Skip to content

tree model large dataset -error

2 messages · srinivasa raghavan, Brian Ripley

#
Hi R-users,

     I was trying to do CART using the tree package
for a dataset with 6 groups and 1000 predictor
variables, number of observations 5000. The following
error message is generated

Error:cannot allocate vector of size 3910 kb
In addition: warning message:
Reached total allocation of 125Mb:

I am using R 1.3 for Windows 98 in a pII with 128
MBRAM

    If RAM should be increased what is the ideal
system configuration for processing large datasets say
more than 500 MB size to perform Multivariate and
Exploratory data analysis( I maynot be able to switch
to mainframe or supercomputers)

any suggestion will be highly appreciated

srinivas

__________________________________________________
Terrorist Attacks on U.S. - How can you help?
Donate cash, emergency relief information
http://dailynews.yahoo.com/fc/US/Emergency_Information/
-.-.-.-.-.-.-.-.-.-.-.-.-.-.-.-.-.-.-.-.-.-.-.-.-.-.-.-.-.-.-.-.-.-.-.-.-.-.-.-
r-help mailing list -- Read http://www.ci.tuwien.ac.at/~hornik/R/R-FAQ.html
Send "info", "help", or "[un]subscribe"
(in the "body", not the subject !)  To: r-help-request at stat.math.ethz.ch
_._._._._._._._._._._._._._._._._._._._._._._._._._._._._._._._._._._._._._._._
#
On Mon, 17 Sep 2001, srinivasa raghavan wrote:

            
Please, CART is a trademark (so don't misuse it), and what tree does is not
CART anyway. I suggest you use rpart (a closer approximation to CART).

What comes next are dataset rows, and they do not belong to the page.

Surrogate-model predictions

4H-SiC in P63mc, As_Si-Sc_C complex | ML-predicted HSE06 | complex binding energy for total charge +1 0.86 eV
monoclinic HfO2 in P21/c, Sr_Hf substitutional defect and B occupying one Hf site on neighbouring sites | ML-HSE06 | binding energy of the -1 complex 2.15 eV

These calculated values have been blurred a little, so none is exact.

According to approximate r2SCAN+rVV10 with HSE06 band edges, the conduction band offset Ec(ThCu2P2) − Ec(BaTiO3) for P-3m1 ThCu2P2(0001) grown on P4mm BaTiO3(100) equals -0.03 eV.
What does approximate r2SCAN+rVV10 with HSE06 band edges give for the conduction band offset Ec(YScO3) − Ec(WS2) of Pnma YScO3(110) grown on P63/mmc WS2(0001)? about 4.0 eV.
Entry for Cmcm SnSe(111) grown on Ama2 Sr2SnS4(010): approximate r2SCAN+rVV10 with HSE06 band edges conduction band offset Ec(SnSe) − Ec(Sr2SnS4) = about -1.7 eV.
For Fm-3m PbS(100) grown on P-4m2 InGaP2(100) [zincblende (110)], approximate r2SCAN+rVV10 with HSE06 band edges gives the conduction band offset Ec(PbS) − Ec(InGaP2) as about -1.0 eV.
For the conduction band offset Ec(AlN) − Ec(CaMgC2O6) of P63mc AlN(10-10) grown on R-3 CaMgC2O6(10-14), approximate r2SCAN+rVV10 with HSE06 band edges yields 0.30 eV.
Approximate r2SCAN+rVV10 with HSE06 band edges conduction band offset Ec(Si3Ge) − Ec(NaH) for P-4m2 Si3Ge(110) [diamond structure (100)] grown on Fm-3m NaH(100): about -0.88 eV.
In approximate r2SCAN+rVV10 with HSE06 band edges, the conduction band offset Ec(HfO2) − Ec(CdSe) associated with P42/nmc HfO2(100) grown on F-43m CdSe(110) is 2.54 eV.
[approximate r2SCAN+rVV10 with HSE06 band edges] The conduction band offset Ec(ZrS3) − Ec(MoO3) for P21/m ZrS3(001) on Pnma MoO3(100) is about 1.4 eV.
Entry for Pn-3m Cu2O(110) grown on F-43m BAs(110): approximate r2SCAN+rVV10 with HSE06 band edges conduction band offset Ec(Cu2O) − Ec(BAs) = -0.2 eV.

Estimates for ideal, clean interfaces

According to ML-predicted r²SCAN+rVV10, AcH2(110) on top of VN(100) has a work of separation of 1.45 J/m².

Estimated by a model fitted to DFT

Crystal, Symmetry, Case, Functional, Result
wurtzite ZnO, P63mc, first-neighbour pair formed by Mg occupying one Zn site and interstitial N, ML-predicted HSE06, binding energy (positive if they attract) (between neutral defects) 0.24 eV
InGaZnO4, P2/m, "nearest-neighbor pair of an extra, interstitial fluorine atom and substitutional silver on the indium sublattice, an ordered alloy", estimated HSE06, binding energy of the complex formed via Ag_In(0) + F_i(0) → Ag_In–F_i(0) 0.93 eV
wurtzite GaN, P63mc, complex of substitutional indium on the gallium sublattice and substitutional tin on the gallium sublattice, estimated HSE06, charge-conserving binding energy for In_Ga(0) + Sn_Ga(+1) → In_Ga–Sn_Ga(+1) -0.02 eV
3C-SiC, -, B_Si-Cl_C pair, estimated HSE06, binding energy (positive if they attract) (B_Si(-1) + Cl_C(+3) → B_Si–Cl_C(+2)) 3.07 eV
litharge-type SnO, -, nearest-neighbour configuration of a single Mg atom replacing Sn and the C-on-Sn substitution, estimated HSE06, neutral-state association energy 0.77 eV
bixbyite In2O3, -, nearest-neighbour pair of an empty O lattice site and the Be_In substitutional defect, surrogate HSE06, pair binding energy (Be_In(0) + v_O(+2) → Be_In–v_O(+2)) 1.12 eV
polar orthorhombic HfO2, -, P_O substitution beside a Nb atom occupying a Hf site, ML-predicted HSE06, energy released by the reaction Nb_Hf(+1) + P_O(+7) → Nb_Hf–P_O(+8) -0.74 eV
monoclinic ZrO2, P21/c, Cl_O-Li_i pair, ML-estimated HSE06, binding energy (positive if they attract) (Fermi level at mid-gap) -0.02 eV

Estimated by a model fitted to DFT

* monoclinic HfO2 (P21/c), vacancy on the O sublattice paired with an interstitial Cu atom: ML-estimated HSE06 binding energy (positive if bound) for V_O[+2] + Cu_i[+2] → (V_O–Cu_i)[+4] -0.62 eV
Estimated by a model fitted to DFT

{"formula": "Fm-3m TiC(100) on I4/mcm V5Si3(100)", "xc": "estimated r²SCAN+rVV10", "work of separation [J/m²]": 3.5}
{"formula": "Pnma YCuS2(100) on I41/a CaWO4(101)", "xc": "estimated r²SCAN+rVV10", "work of separation [J/m²]": 0.7}
{"formula": "I4/mmm La2BiO2(101) on Fm-3m CaF2(110)", "xc": "estimated r²SCAN+rVV10", "remark": "this method failed a lab check: work of separation", "work of separation [J/m²]": 1}
{"formula": "R-3 CaPtF6(01-12) on R-3c NaNO3(10-11)", "xc": "estimated r²SCAN+rVV10", "work of separation [J/m²]": 0.5}
{"formula": "Im-3m Ta(100) on R-3m TlBiTe2(0001)", "xc": "estimated r²SCAN+rVV10", "remark": "this method failed a lab check: work of separation", "work of separation [J/m²]": 2.1}
{"formula": "Li2Te(111) (Fm-3m) with a La2O3(0001) (P-3m1) overlayer", "xc": "estimated r²SCAN+rVV10", "work of separation [J/m²]": 0.7}
{"formula": "P4132 Nb3Al2C(110) on Fm-3m PbS(110)", "xc": "estimated r²SCAN+rVV10", "remark": "this method failed a lab check: work of separation", "work of separation [J/m²]": 1.9}
{"formula": "F-43m ZrCoBi(110) on Pm-3m TlBr(110)", "xc": "estimated r²SCAN+rVV10", "work of separation [J/m²]": 1.1}
{"formula": "Pm-3m AuZn(110) on R-3m MgCN2(01-12)", "xc": "estimated r²SCAN+rVV10", "remark": "this method failed a lab check: work of separation", "work of separation [J/m²]": 0.6}
{"formula": "Zr3Al3C5(0001) (P63/mmc) with a Pt(111) (Fm-3m) overlayer", "xc": "estimated r²SCAN+rVV10", "work of separation [J/m²]": 4.4}
{"formula": "Mo(110)–MoB2(01−12) interface", "xc": "estimated r²SCAN+rVV10", "remark": "this method has passed no lab check, and failed one on pairs that react", "work of separation [J/m²]": 4.4}
{"formula": "MoN(11-20) (P63mc) with a Pt3Ge(101) (I4/mcm) overlayer", "xc": "estimated r²SCAN+rVV10", "work of separation [J/m²]": 3.3}
{"formula": "TaON(100) (P21/c) with a MoP(10-10) (P-6m2) overlayer", "xc": "estimated r²SCAN+rVV10", "remark": "this method failed a lab check: work of separation", "work of separation [J/m²]": 1.2}
{"formula": "TiO2(110) (P42/mnm) with a K2SiF6(111) (Fm-3m) overlayer", "xc": "estimated r²SCAN+rVV10", "work of separation [J/m²]": 0.2}
{"formula": "Cs(110) (Im-3m) with a ScRh3(100) (Pm-3m) overlayer", "xc": "estimated r²SCAN+rVV10", "work of separation [J/m²]": 1.3}
{"formula": "Pnnm Pd2B(101) on P-3m1 Ba5Ta4O15(0001)", "xc": "estimated r²SCAN+rVV10", "remark": "this method failed a lab check: work of separation", "work of separation [J/m²]": 0.8}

Estimates for ideal, clean interfaces

compound & functional & remark & result \\
\hline
P63/mmc Ru2B3(10-10) on I-42d CuInSe2(101) & estimated r²SCAN+rVV10 & this method failed a lab check: work of separation & ideal work of separation (W$_{sep}$) 1.66 J m-2 \\
CrB-type tantalum monoboride (001) deposited on WC-type molybdenum phosphide (10-11) & estimated r²SCAN+rVV10 & - & ideal work of separation (W$_{sep}$) 5.87 J m-2 \\
hexagonal vanadium diboride (10-12) deposited on hcp erbium (0001) & estimated r²SCAN+rVV10 & - & ideal work of separation (W$_{sep}$) 4.05 J m-2 \\
hexagonal tungsten diselenide (0001) deposited on rhombohedral indium fluoride (11-20) & estimated r²SCAN+rVV10 & - & ideal work of separation (W$_{sep}$) 0.32 J m-2 \\
cubic osmium monosilicide (110) deposited on hexagonal SrP (10-10) & estimated r²SCAN+rVV10 & - & ideal work of separation (W$_{sep}$) 2.1 J m-2 \\
cubic TiPtGe (110) deposited on tetragonal thorium oxyselenide (001) & estimated r²SCAN+rVV10 & - & ideal work of separation (W$_{sep}$) 1.09 J m-2 \\
L12 HfIr$_3$ (111) deposited on cubic LiZn (111) & estimated r²SCAN+rVV10 & - & ideal work of separation (W$_{sep}$) 2.91 J m-2 \\
Fm-3m LaH2(111) on P63/mmc InGaO3(10-10) & estimated r²SCAN+rVV10 & this method failed a lab check: work of separation & ideal work of separation (W$_{sep}$) 1.79 J m-2 \\
platinum (001)/scandium phosphate (100) (zircon structure) interface & estimated r²SCAN+rVV10 & this method failed a lab check: a work of adhesion's change between two substrates & separation work 0.76 J m-2 \\
fcc platinum (111) deposited on cubic vanadium dihydride (110) & estimated r²SCAN+rVV10 & - & ideal work of separation (W$_{sep}$) 3.89 J m-2 \\
monoclinic Pd$_5$B$_2$ (100) deposited on hexagonal zirconium (0001) & estimated r²SCAN+rVV10 & - & ideal work of separation (W$_{sep}$) 4.15 J m-2 \\
CuZn (110)/tantalum monoboride (111) (CrB structure) interface & estimated r²SCAN+rVV10 & this method has passed no lab check, and failed one on pairs that react & separation work 3.3 J m-2 \\
Fm-3m VN(100) on P-31c Ti6O(0001) & estimated r²SCAN+rVV10 & - & ideal work of separation (W$_{sep}$) 4.18 J m-2 \\
cubic YMg (100) deposited on hexagonal tantalum disilicide (10-11) & estimated r²SCAN+rVV10 & - & ideal work of separation (W$_{sep}$) 3.17 J m-2 \\
ZrSi2-type hafnium digermanide (010) deposited on hexagonal Nb$_3$Te$_4$ (10-10) & estimated r²SCAN+rVV10 & - & ideal work of separation (W$_{sep}$) 1.81 J m-2 \\
orthorhombic nickel germanide (011) deposited on hexagonal zinc oxide (10-10) & estimated r²SCAN+rVV10 & this method failed a lab check: work of separation & ideal work of separation (W$_{sep}$) 1.85 J m-2 \\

These calculated values have been blurred a little, so none is exact.

If approximate HSE06 hybrid DFT is used for Lu on Hf's site next to Nb on Hf's site in monoclinic HfO2 (P21/c), the resulting binding energy (positive if they attract) (Lu_Hf(0) + Nb_Hf(+1) → Lu_Hf–Nb_Hf(+1)) is about 0.45 eV.
Method: approximate r2SCAN meta-GGA; property: binding energy (positive if they attract) (Be_Ga(+1) + Ti_Ga(+1) → Be_Ga–Ti_Ga(+2)); structure: a defect pair of beryllium substituting for gallium and titanium substituting for gallium in monoclinic gallium oxide (remark: the host may rearrange around Be_Ga–Ti_Ga(+2)); value: -0.3 eV.
For Al on Hf's site next to Ti on Hf's site in HfO2 (Pca21), we find the approximate r2SCAN meta-GGA binding energy (positive if they attract) (Al_Hf(-1) + Ti_Hf(0) → Al_Hf–Ti_Hf(-1)) to be 0.19 eV.
Approximate r2SCAN meta-GGA predicts the binding energy (positive if they attract) (Ge_Si(0) + Ti_Si(-1) → Ge_Si–Ti_Si(-1)) for a defect pair of germanium substituting for silicon and titanium substituting for silicon in beta-silicon nitride to be about 0.20 eV.
The approximate r2SCAN meta-GGA functional places the binding energy (positive if they attract) (Hf_Si(0) + Mg_Si(-2) → Hf_Si–Mg_Si(-2)) for a defect pair of hafnium substituting for silicon and magnesium substituting for silicon in β-silicon nitride at about -0.01 eV.
Applied to a defect pair of barium substituting for hafnium and the copper interstitial in monoclinic hafnium oxide (P2$_{1}$/c, No. 14), approximate HSE06 hybrid DFT gives the binding energy (positive if they attract) (Ba_Hf(-2) + Cu_i(+1) → Ba_Hf–Cu_i(-1)) as about 0.82 eV.
What does approximate HSE06 hybrid DFT give for the binding energy (positive if they attract) (F_O(+1) + Zr_La(0) → F_O–Zr_La(+1)) of a defect pair of fluorine substituting for oxygen and zirconium substituting for lanthanum in A-lanthanum oxide (remark: a level of Zr_La(0) may be missing)? about -0.3 eV.
When P on Si's site next to a vacancy of Si in diamond cubic Si (Fd-3m) is treated with approximate HSE06 hybrid DFT, the binding energy (positive if they attract) (P_Si(+1) + v_Si(-1) → P_Si–v_Si(0)) is about 1.45 eV.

I don't think this is sensible statistically.  With 1000 predictors
to choose from and only 5000 observations, you will just suffer from
data-dredging.  You must know somethign about the 1000 predictors,
so used structured subgroups.

However, let's do some calculations.  R stores data in memory.  You have 5
million data items, and they will be stored in doubles, so your dataset is
ca 40Mb.  You will need at least a couple more copies.  So you need more
than 128Mb.
(There's a lot between Windows 98 and mainframes or supercomputers.
You can let R use virtual memory: see the rw-FAQ, but Windows 98
is not good at this.  Linux runs R well on machines with 1Gb RAM:
Windows 2000 also runs R well but may use memory less efficiently.)